Purchasing additional air rights would conceivably allow 393 Broadway to be built up to the maximum height of 120’ (subject to a setback).
Interestingly and perhaps as a result of these building height and setback requirements, the 9th and 10th floors of 395 Broadway do not have as many lot line windows as do the higher floors (11th to 15th), as shown below:
Moreover, using Google Street View, we discovered that most of the lot-line windows at 395 Broadway were added between October 2014 and August 2016. Since the lot-line windows are fairly new and such an installation is very expensive, it’s likely that the owners of these apartments conducted a similar risk analysis of possible future development of 393 Broadway before making the investment in adding these lot-line windows.
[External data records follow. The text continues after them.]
Estimates, from a fitted model

# ML-estimated melting point T_m [K]; ML-estimated formation enthalpy [eV/at.]; ML-estimated shear modulus [GPa]
BaIn4Se7 (space group Pc) | 1246, -0.95, 15.9
LuPt | 2404, -1.18, 43.0
Br$_{3}$Cl$_{10}$GdSb$_{2}$ | 455, -1.20, 5.6
Hf$_{2}$Zn (space group I4/mmm) | 1737, -0.21, 57
AsOCl$_{3}$ (space group Pnma) | 285, -0.82, 5.6
Cs$_{2}$SI$_{6}$ | 738, -0.74, 6.1
V2Ni4O9 | 1687, -1.82, 65
BaIn$_{4}$ | 965, -0.40, 19.4
BaCaF$_{4}$ | 1454, -4.23, 31.0
Y$_{2}$Sb$_{9}$Pb$_{6}$Os$_{6}$ | 1476, -0.21, 47.5
Ca$_{2}$MoSe$_{3}$F$_{4}$ | 1034, -2.43, 16.5
Ca2Eu2O5 | 2202, -3.37, 58
Cs$_{3}$EuSiS$_{5}$ | 1237, -1.60, 10.4
Cd$_{0.7}$Sr$_{0.3}$F$_{2}$ | 1368, -2.96, 29.3
Gd$_{0.98}$Ce$_{0.02}$S$_{1.007}$O$_{0.015}$ | 2559, -2.31, 49.0
Zr$_{26}$Ir$_{8}$Sn$_{9}$ | 2041, -0.77, 63
GdNiZr$_{2}$ (space group Cmcm) | 1335, -0.27, 28.4
Ag$_{2}$ZnCl$_{4}$ | 545, -0.98, 5.7
BaPbBr$_{2}$F$_{8}$ | 617, -2.12, 10.4
FeBrO$_{4}$ | 748, -0.53, 22.4
DyBe | 1471, -0.11, 39.2
PF$_{3}$ (phosphorus trifluoride) | 184, -2.43, 3.73
Ba$_{2}$TaFeP$_{3}$ | 1625, -1.02, 31.6
PrSc2 | 1372, -0.11, 22.9
Cs$_{2}$SbS$_{6}$Pd$_{3}$ | 988, -0.71, 9.9
Al$_{31}$Mo$_{6}$ | 1587, -0.24, 98
Br$_{0.97}$Cd$_{0.03}$ | 309, -0.18, 4.17
Lu5Fe3O12 | 2132, -3.06, 70
CaSn2Pt2 | 1463, -0.81, 22.9
NaMgBH6 | 734, -0.24, 17.3
GaAs$_{5}$Te$_{6}$ | 714, -0.13, 21.3
Na$_{6}$Sc$_{4}$O$_{9}$ (space group P-1) | 1849, -2.93, 58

All of this strongly suggests, but does not guarantee, that the existing south facing lot line windows at 395 Broadway are not at risk of being bricked up.
If, however, the 9th and 10th floors decided to add a 3rd lot-line window (similar to what higher floors have), these would be at risk if 393 Broadway were to built higher than 85’.
At this point, we’re not quite finished with our analysis. From our earlier zoning research, we also observed that the C6-2A District has a ‘Residential District Equivalent’ of R8A. Although 393 Broadway is in a Commercial Zoning District, the construction of a residential building may still be permitted.
Any such construction would be subject to the zoning regulations of R8A. Therefore, we also need to research the R8A Residential Zoning District.
Further research tells us that the R8A Zoning District has a maximum FAR of 6.02 and a maximum building height of 120’:
The R8A FAR and max building height of 6.02 and 120’ are almost identical to the C6-2A FAR and max building height of 6 and 120’ respectively, as we observe below:
While this additional analysis falls outside the limited scope of this article, it’s something that a zoning professional would need to evaluate as part of a comprehensive risk analysis of these lot line windows.
Is the adjacent empty or underdeveloped lot a condo or co-op?
The primary way to assess the risk of losing lot windows is to research the underlying ownership structure of the adjacent building(s). Is it a condo or co-op building, or a building with a single owner?
In the case of condos and co-ops, the risk of more stories being added is extremely low. This is because most condo and co-ops do not have enough money for development, nor is it likely that existing owners and the Board will actually vote to undertake such a complicated project which is far outside the scope of the normal day-to-day responsibilities of running a condo or co-op building.